Some time during the night the snow started. The governor had already declared a state of emergency. The kids from Zumix were enjoying a day off school and most of the ‘non essential’ workforce (whoever they are) were told to stay at home. Almost everything closed down.

Snow days like this get a mixed reaction. They are disruptive, but they also allow the non stop, fast paced, all consuming American life style to be slowed right down. People have time to contemplate life and priorities. Pedro went to pick up the kids and came back to complete his Jig Saw puzzle.
Madeline had a breakfast planned with Fran, an Italian America woman who married an Irish man when such activity was frowned upon. So I went with her in the blizzard.
Fran has been in every campaign in east Boston for 60 years armed with colourful language, a no nonsense understanding of power and a fear of no one. She and Madeline talked about the campaign to stop Logan Airport destroying the community by buying up homes and landfilling rivers and sea. They went on to the campaign against the Casino, which successfully drove away the big financiers behind three consecutive attempts to build a Casino in east Boston.
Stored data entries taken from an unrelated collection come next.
First-principles data

a-SiO2 (4.1 OH/nm²), reaction O-H* + MoOF4 → O-MoOF3* + HF at a full inhibitor layer of bis(dimethylamino)dimethylsilane (bound by SiMe2(NMe2)2 + H* → SiC4H12N* + C2H7N; 2.1 per nm²), cell footprint 1.45 nm² / optB88-vdW//r2SCAN+rVV10 (remark: not checked against measurements; one patch of a glass that a learned potential made; the slab has a lower form) / apparent barrier (transition state vs. separated reactants) 0.11 eV / energy barrier with respect to the adsorbed state 1.17 eV / ΔE‡ shift of the TS level by the inhibitor (inhibited − uninhibited, best site on each) 0.65 eV / ΔE, separated reactants → adsorbed products -0.06 eV / ΔE, separated reactants → separated products 0.10 eV
amorphous InGaZnO4, Ga atom (bonded to 4 O; 3.51 Å from the defect) at an O vacancy (charge +2; the missing O was bonded to 1 Ga and 2 Zn; nearest metals Zn at 2.6 Å, Zn at 2.8 Å, Zn at 2.9 Å, Ga at 2.9 Å and Ga at 3.5 Å) / LAK on r2SCAN geometries (remark: such values missed their lab check; a learned potential made the glass; the sign means little, as η is near 1) / nuclear quadrupole coupling constant C_Q of ⁷¹Ga -22.2 MHz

Formula & Space group & Functional & Perceptual lightness L* & a* & CIELAB yellow-blue coordinate b* & Chroma (C*_ab) \\
\hline
SrAu3Si2 & C2/m & r2SCAN & 78 & 3 & 3 & 4 \\
Hf4GeC2Bi & P-6m2 & r2SCAN & 78 & -2 & 2 & 3 \\
Pd5GaSi & P4/mmm & r2SCAN & 84 & -2 & 3 & 4 \\
Pd5TlTe & P4/mmm & r2SCAN & 83 & 1 & 5 & 5 \\
Sr2Au9Bi & R-3m & r2SCAN & 81 & 4 & 3 & 5 \\
Ag7Al3 & C2/m & r2SCAN & 85 & 2 & 0.00 & 2 \\
ordered InSb0.25As0.75 & P-43m & r2SCAN+rVV10 & 68 & 1 & 2 & 3 \\
SrAu3Sn3 & Pmmn & r2SCAN & 84 & 2 & -2 & 3 \\
Y2Ir4AlSi3 & P-4m2 & r2SCAN & 76 & 3 & 1 & 3 \\
δ′-Ti2N & I4_1/amd & r2SCAN & 78 & 0.00 & 1 & 1 \\
BaCa4Zn & P4/mmm & r2SCAN & 84 & 0.00 & 11 & 11 \\
Hf4Ga2CN & P-3m1 & r2SCAN & 77 & 0.00 & 0.00 & 0.00 \\
CuAu-type NaBi & - & r2SCAN+rVV10 & 88 & 0.00 & -1 & 1 \\
Ca2RhGa7 & P-4m2 & r2SCAN & 82 & 1 & -1 & 1 \\
Er6Zn23 & Fm-3m & r2SCAN & 82 & 0.00 & 1 & 1 \\
Hf2CuGa3 & Cm & r2SCAN & 74 & 2 & -2 & 3 \\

Simulation summary

alpha-CuP2O4H4, neutral native H interstitial, 44 atoms per supercell by HISS => calculated widest gap near the Fermi level 1.748 eV, calculated gap between filled and empty levels 1.370 eV, net spin moment of the cell 3 μB, largest spin moment on one atom 0.830 μB
rhombohedral Al2CoFe4 (No. 166), (0001) slab, slab thickness = 5.8 Å by LDA => net moment 1.19 μB/atom
TaNb2WSe8 (Imm2), neutral W-on-Nb antisite, 24-atom cell, from the pure elements by GAM (remark: doubtful: it includes the strain energy of another functional's geometry) => defect formation energy 0.94 eV
tetragonal RuGdSi (No. 129) by r2SCAN => net moment 2.56 μB/atom; vs measured: saturation moment per atom 2.133 μB (magnetization)
trigonal PdPt2LaSi2 (No. 164) by r2SCAN => volume 18.1 Å³/atom
Ni2TeSe3 (R-3m) by LDA => density of states within about 0.4 eV of the Fermi level 0.574 states/eV per atom
1T-PtS2 (No. 164), Fe-on-Pt substitution, 11.1% Fe-doped by r2SCAN+rVV10 (remark: doubtful: the moment doesn't fit the electron count, so bands are partly filled on this k-mesh) => net spin moment of the cell 1.482 μB, largest spin moment on one atom 1.398 μB
MoSi2-type AlCr2, Zr-on-Cr substitution, site fraction 1/18 by MACE-MPA-0 (machine-learned potential) => substitution energy 1.53 eV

At the r²SCAN level, a Sb-on-Se substitution (Sb_Se) (site 1 of 6) in trigonal SnZrHfSe6 (space group No. 156) (1 in 24) (remark: doubtful: the moment doesn't fit the electron count, so bands are partly filled on this k-mesh) shows a calculated E_gap (HOMO-LUMO) of 0.000 eV.

According to rev-vdW-DF2, the (11-20) trigonal GeSiCSn surface (space group No. 156) (7.4 Å film) (remark: doubtful: it includes the strain energy of another functional's geometry) has a surface energy γ of 0.96 J/m^2.

According to r²SCAN, monoclinic Ga9In2AlN12 (space group No. 8) (remark: doubtful: it includes the strain energy of another functional's geometry) has a mixing energy relative to InGa3N4 and AlGa3N4 in the Cm structure of -7.409 meV/atom.

At the HSEsol level, the (111) surface of cuprite (Cu2O) (9.8 Å film) shows a CBM depth below vacuum of 3.87 eV. Experiment gives Cu2O (cuprite, Pn-3m) an electron affinity of 3.1 eV (300 K, approximate value).

At the PBE level, a neutral Li-on-Nb antisite (Li_Nb) (site 2 of 2) in rhombohedral Nb2LiNaO6 (space group No. 146) (40-atom cell) shows a mean outward NN displacement Δr around the defect of 0.278 Å and a largest atomic shift in the host crystal of 0.426 Å.

According to r2SCAN+rVV10, BiInSb2Te6 (space group Cm) has a calculated energy band gap of 0.00 eV.

At the PBEsol level, a neutral S vacancy in wurtzite ZnS (space group P63mc) (36-atom cell) shows a mean outward NN displacement Δr around the defect of -0.318 Å and a largest atomic shift in the host crystal of 0.517 Å.

At the PBE level, a neutral missing Cd atom (v_Cd) in perovskite CdCsF3 (40-atom cell) (remark: doubtful: the moment doesn't fit the electron count, so bands are partly filled on this k-mesh) shows a total magnetic moment per cell of 0.750 Bohr magnetons and a maximum local spin moment of 0.036 Bohr magnetons.

According to SevenNet-l3i5 (machine-learned potential), a neutral single vacancy (v_Si) (site 1 of 2) in R8 Si (32-atom cell, from the pure elements) has an energy of formation of 1.48 eV.

At the AM05 level, the (11-20) surface of CuGaSTe (space group R3m) (4.0 Å film) shows an IP of 5.24 eV.

According to revPBE, TiW4 (space group R-3m) (remark: doubtful: it includes the strain energy of another functional's geometry) has an E_f of -0.09 eV per atom.

According to PBE0@PBE, the (110) surface of zinc-blende GaN (space group F-43m) (6.4 Å film) has a CBM depth below vacuum of 3.69 eV. Experiment gives GaN (P63mc) an electron affinity of 4.06 eV (approximate).

At the r²SCAN level, the (010) orthorhombic MoW2NbSi8 surface (space group No. 65) (11.9 Å film) shows a density of electronic states g(E) within roughly 0.2 eV on either side of the Fermi level of 0.384 states/eV per atom.

At the r²SCAN level, tetragonal Zr2LaNaO6 (space group No. 121) (remark: doubtful) shows a mean NN distance of 2.182 Å and a cell parameter along the c axis of 8.346 Å.

According to PBE, the (100) surface of Zr5C2N3 (space group C2/m) (14.6 Å film) has an electron work function of 2.61 eV.

At the RPBE level, the (110) cubic BN surface (space group No. 216) (11.5 Å film) shows an IP of 6.53 eV.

I would later learn of Pedro’s role in the same campaign.
I mentioned to Fran how I got connected to Madeline via Michael – ‘Oh yeah, my gun guy.’, she replied. Of course Fran had also been involved in making cops buy guns off young people to get them off the streets decades earlier.
Madeline picked her brains about opportunities for Zumix. Fran explained how she and others were sourcing property for a public museum. I ate my Cannoli and marvelled at the two women conspiring in a café by the sea in the middle the worst blizzard I have ever seen.
A neighbour eventually came in with her own recipe Irish soda bread for us all. I had the privilege of hearing her daughter’s band finalise their first album in Zumix the night before. After a bit of a yarn it was time to leave when Fran said; ‘Oh, I think it’s getting bad.’
Madeline took the scenic route home in defiance of the state of emergency to show me more of the neighbourhood through the snow. We also no the only shop and the greatest chicken place in Boston where I got to practice my broken Spanish before finally returning home. It’s snowed for a few hours. In fairness, it was all a bit of an anti climax given the apocalyptic press predictions.
Madeline, Pedro and I got the shovels out to clear the sidewalks and alley ways before the freeze came – Then we headed off on foot across town for a glass of wine with a real estate insider and the bizz on gentrification. Everybody loves a snow day.